Machine Learning Seminar: Preventing Fairness Gerrymandering in Machine Learning
The most prevalent notions of fairness in machine learning are statistical definitions: they fix a small collection of pre-defined attributes (such as race, gender, age or disability), and then ask for parity of some statistic of the classifier across these attributes. Constraints of this form are susceptible to intentional or inadvertent "fairness gerrymandering", in which a classifier appears to be fair on each attribute marginally, but badly violates the fairness constraint on one or more structured subgroups (such as disabled Hispanic women over age 55). We instead propose statistical notions of fairness binding across exponentially (or infinitely) many subgroups, defined by a structured class of functions over the protected attributes. This interpolates between statistical definitions of fairness and recently proposed individual notions of fairness, but raises several interesting computational challenges.
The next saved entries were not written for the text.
Crystal record: Fe7Pd (R-3m)

This crystal was modelled from Fe7Co (R-3m) by replacing Co by Pd.

How was it computed?
The geometry is from r2SCAN (our DFT code, 500 eV cutoff) under symmetry constraints. Values from the hybrid HSE06 (our DFT code) and PBEsol (our DFT code) follow a separate relaxation.

Computing times, on virtual CPUs of a shared AMD EPYC server
Method | k-points | One run
r2SCAN (our DFT code) | 10×10×10 | 2 min on 2 CPUs
PBEsol (our DFT code) | 10×10×10 | 1.7 min on 1 CPU
SCAN+rVV10 (VASP) | 10×10×10 | not given
rSCAN (VASP) | 10×10×10 | not given
HSE06 (our DFT code) | 8×8×8 | 56 s on 16 CPUs
HISS (our DFT code) | 8×8×8 | 64 s on 16 CPUs
PBEsol+DMFT (w2dynamics) | 10×10×10 | not given
One run is the wall time to compute the 8-atom cell from scratch, at fixed geometry with those k-points, plus any analysis of its bands, orbitals and charges, which differs between methods. DMFT's k-points and times are for primitive cells, which can have fewer atoms, and one run covers its bands and all the iterations of its loop.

We describe an algorithm that provably converges to the best subgroup-fair classifier. This algorithm is based on a formulation of subgroup fairness as a two-player zero-sum game between a Learner and an Auditor. We provide an extensive empirical evaluation of our algorithm on a number of fairness-sensitive datasets.
Joint work with Seth Neel, Aaron Roth and Zhiwei Steven Wu, based on papers at ICML 2018 and FAT* 2019.